Firstly let me explain why storing a UTC offset is not adequate at all for doing any sort of calculations. Right now (March 25th, 2010), Montreal is on the same time as Santiago (in Chile) with both a UTC offset of -4 hours. This means that for the same date/time (2010-03-25 19:03) the same timestamp is generated (1269558180). However if we want to add eight months (2010-11-25 19:03) to the current time for each of those locations then the timestamps should be different — 1290729780 for Montreal and 1290722580 for Santiago. It turns out that neither of them is exactly a full 24 hour difference from 2010-03-25 19:03 as is shown the following script:

<?php
$s = '2010-03-25 19:03';
$montrealNow = date_create( "{$s} America/Montreal" )->format( 'U' );
$santiagoNow = date_create( "{$s} America/Santiago" )->format( 'U' );
$s = '2010-11-25 19:03';
$montrealThen = date_create( "{$s} America/Montreal" )->format( 'U' );
$santiagoThen = date_create( "{$s} America/Santiago" )->format( 'U' );

$hour = 60 * 60;
$day = 24 * $hour;

echo "Montreal:\n",
    $montrealNow, " - ",
    $montrealThen, "\n",
    ( ( $montrealThen - $montrealNow ) % $day ) / $hour, "\n\n";

echo "Santiago:\n",
    $santiagoNow, " - ",
    $santiagoThen, "\n",
    ( ( $santiagoThen - $santiagoNow ) % $day ) / $hour, "\n\n";

?>

which gives the output:

Montreal:
1269558180 - 1290729780
1

Santiago:
1269558180 - 1290722580
23

From this we see that Montreal has an extra hour and Santiago has an hour less. This is because Montreal changed from Daylight Savings Time to normal time and Santiago, being on the southern hemisphere, moved from normal time to Daylight Savings time.

Now if we had only the timestamp (1269558180) and the UTC-offset, the only thing we could do would be to advance a specific number of days. In this case, there are 245 days, which makes (245 * 24 * 60 * 60 = ) 21168000 seconds. If we add this to the original timestamp, we end up at 1290726180 which corresponds to 2010-11-25 18:03 Montreal time, or 2010-11-25 20:03 Santiago time. Neither of them being the correct 2010-11-25 19:03. Because from the UTC offset of 4 hours we don't know whether we're in Montreal or Santiago, we can conclude that with just this UTC offset and the original timestamp we can't calculate the timestamp of something that's 8 months in the future. Storing the UTC-offset can not change this fact either.
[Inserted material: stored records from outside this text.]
First-principles data

Al on the Hf sublattice paired with a missing O atom at the 180° ferroelectric domain wall on (010) in polar orthorhombic (Pca2₁) Hf₀.₅Zr₀.₅O₂ (with the tetragonal pattern reversed and the polar layers in register, which is locally Pbca, cations ordered in planes that alternate along c, charge +1, defect at (0, 0, 0) and (0.25, -0.25, -0.25) of the non-polar parent's cell, 3-fold O site, one defect per 53 Å² of wall) was studied in r2SCAN+rVV10, where its shortest bond of Al (at its best place at the wall) equals 1.91 Å, its Bader charge of Al (at its best place at the wall) equals 2.59 e, its shortest bond of Al (in its preferred domain) equals 1.91 Å and its Bader charge of Al (in its preferred domain) equals 2.59 e.
Within harmonic transition-state theory on optB88-vdW//rev-vdW-DF2, the MoSi₂(110) surface step MoOCl₃(a) → MoCl₃(a) + O(a) (tetragonal phase, Mo/Si-terminated) (remark: the same calculation in rev-vdW-DF2 missed its lab check on barriers; no saddle, as the path falls straight to the products) is found to have a log10 of the forward rate constant in s⁻¹ (200 °C) of 5.5, a log10 of the forward rate constant in s⁻¹ (300 °C) of 6.7, a log10 of the forward rate constant in s⁻¹ (400 °C) of 7.6, a log10 of the backward rate constant in s⁻¹ (300 °C, per site at unit coverages) of 8.5 and a log10 of the reaction probability per collision from the gas (300 °C) of 0.0.
The H interstitial in m-ZrO₂ (charge 0, spin 1/2, about C1 symmetry, nucleus: O with 4 Zr at 2.15 to 2.29 Å, 2.15 Å from the atom with the most spin) was studied in r2SCAN on HSE06 geometries (remark: this charge is never the stable one; in a test radical the isotropic part was over 25% off the all-electron value), where its isotropic ¹⁷O hyperfine coupling a equals -3.70 MHz and its axial ¹⁷O hyperfine coupling b (A∥ = a + 2b) equals -6.11 MHz.
Within PBEsol on HSE06 geometries, the H interstitial in zircon-type HfSiO₄ (charge 0, spin 1/2, about C2 symmetry, nucleus: Hf with 8 O at 2.11 to 2.26 Å, 3.23 Å from the atom with the most spin, mean of 2 alike) (remark: this charge is never the stable one; the isotropic part lacks core polarization) is found to have an isotropic ¹⁷⁷Hf hyperfine coupling a of -2.64 MHz and an axial ¹⁷⁷Hf hyperfine coupling b (A∥ = a + 2b) of 0.26 MHz.
the aqueous equilibrium [BF(OH)2] + H2O ⇌ [BF(OH)3]⁻ + H⁺ was studied in LC-ωPBE-D3(BJ)/SMD//B3LYP-D4 with no outer waters and a literature proton hydration energy (remark: the same calculation in ωB97M-V/SMD missed its lab check; the method's mean absolute error on like measurements is 4.1 log units), where its pKa at 25 °C equals 6.9.
polar orthorhombic (Pca21) ZrO2 with Bi on 6.25% of the cation sites and compensating vacancies on 1.56% of the O sites (stress-free, one quasi-random Zr30Bi2O63 cell) was studied in DFT (PBEsol) (remark: not checked against measurements), where its calculated band gap (counting any defect levels) equals 2.53 eV.
The reaction Si-H* + RuO4 → Si-(RuO4·H)* on 4H-SiC(0001) surface with each outermost Si atom capped by a single H (slab cell with a surface area of 0.98 nm²) was studied in r2SCAN+rVV10 (remark: on the hexagonally stacked one of this polytype's two terraces), where its Bader charge of the reacting Si atom at the transition state equals 2.75 e and its Bader charge of the reacting H atom at the transition state equals -0.33 e.
Within B2GP-PLYP-D3(BJ)//ωB97X-D3(BJ), the gas-phase ion-pair formation e⁻ + AlCl2(dmp) → AlCl(dmp)⁺ + Cl⁻ + e⁻ (dmp: 3-dimethylaminopropyl) (remark: not checked against measurements) is found to have a thermochemical threshold energy at 0 K of 7.09 eV.
The etch step PF3(g) → F (on 1 Ga) + PF2 (on 1 Ga and 1 N) (PF3 breaking its P-F bond) on GaN(101̄0) (clean surface) (0.99 nm² slab model) was studied in rev-vdW-DF2//r2SCAN+rVV10 (remark: not checked against measurements; the path starts from an adduct; the saddle covers only a later part of the step; the saddle covers only part of the step), where its reverse barrier equals 1.30 eV.
the vapor-phase ligand metathesis of RhCl₃ with BH₃ giving RhHCl₂ and BH₂Cl was studied in transition-state theory with Eckart tunneling on r2SCAN-D4//ωB97X-D3(BJ) (remark: not checked against measurements; in ωB97M-V at 300 °C it's limited by collisions, so only an upper bound; a ground state's spin is unsure; part of the path wasn't followed, so the barrier may be higher; needs a change of spin, so may be far slower; overstated, as the saddle lies below the reactants), where its log10 of the rate constant in cm³ molecule⁻¹ s⁻¹ (100 °C, singlet path, high-pressure limit) equals -9.2, its log10 of the rate constant in cm³ molecule⁻¹ s⁻¹ (200 °C, singlet path, high-pressure limit) equals -9.2, its log10 of the rate constant in cm³ molecule⁻¹ s⁻¹ (300 °C, singlet path, high-pressure limit) equals -9.1 and its log10 of the rate constant in cm³ molecule⁻¹ s⁻¹ (400 °C, singlet path, high-pressure limit) equals -9.1.
the inelastic electron–SF₅Br collision yielding the anion F⁻ and a SF₄Br⁺ cation made of loosely bound fragments in the gas phase was studied in r2SCAN-D4//ωB97X-D3(BJ) (remark: not checked against measurements), where its thermochemical threshold energy at 0 K equals 9.87 eV.
A surface Ti atom (bonded to 5 O, and to Br of the adsorbate; 0.5 Å below the adsorbate-free surface's top heavy atom) beside reacted HBr (split into Br (on Ti) and H (on O)) on bare anatase TiO2(101) (coverage 0.86 per nm²) was studied in r2SCAN+rVV10 (remark: other products may be lower), where its shortest bond length Ti-O equals 1.81 Å, its longest bond length Ti-O equals 2.11 Å and its bond length Ti-Br (to the adsorbate) equals 2.48 Å.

In order to to proper calculations, you need to keep information about the timezone itself. In PHP timezones are identified with identifiers such as America/Montreal. If we store those alongside the timestamps, we can do the proper calculations. The following example demonstrates that:

<?php
$timestamp = 1269558180;
$tzid      = 'America/Montreal';

$d = new DateTime( "@$timestamp" );
$d->setTimeZone( new DateTimeZone( $tzid ) );
$d->modify( '+8 months' );

echo $d->format( 'Y-m-d H:i' ), "\n";
?>

which gives the output: 2010-11-25 19:03.

This seems to work, but unfortunately, even the approach of storing the timestamp and timezone identifier is not going to work correctly under certain circumstances. In order to find out why, we have to go back to January this year.

Imagine that in January this year—January 15th to be precise—we run the following script to determine the timestamp of a date/time two months in the future:

<?php
$tz = 'America/Santiago';
$ts = date_create( "2010-01-15 10:41 $tz" )->format( 'U' );

$d = new DateTime( "@$ts" );
$d->setTimeZone( new DateTimeZone( $tz ) );
$d->modify( '+2 months' );

echo $d->format( 'U Y-m-d H:i' ), "\n";
?>

This returns the timestamp 1268664060 for the date/time 2010-03-15 10:41:00.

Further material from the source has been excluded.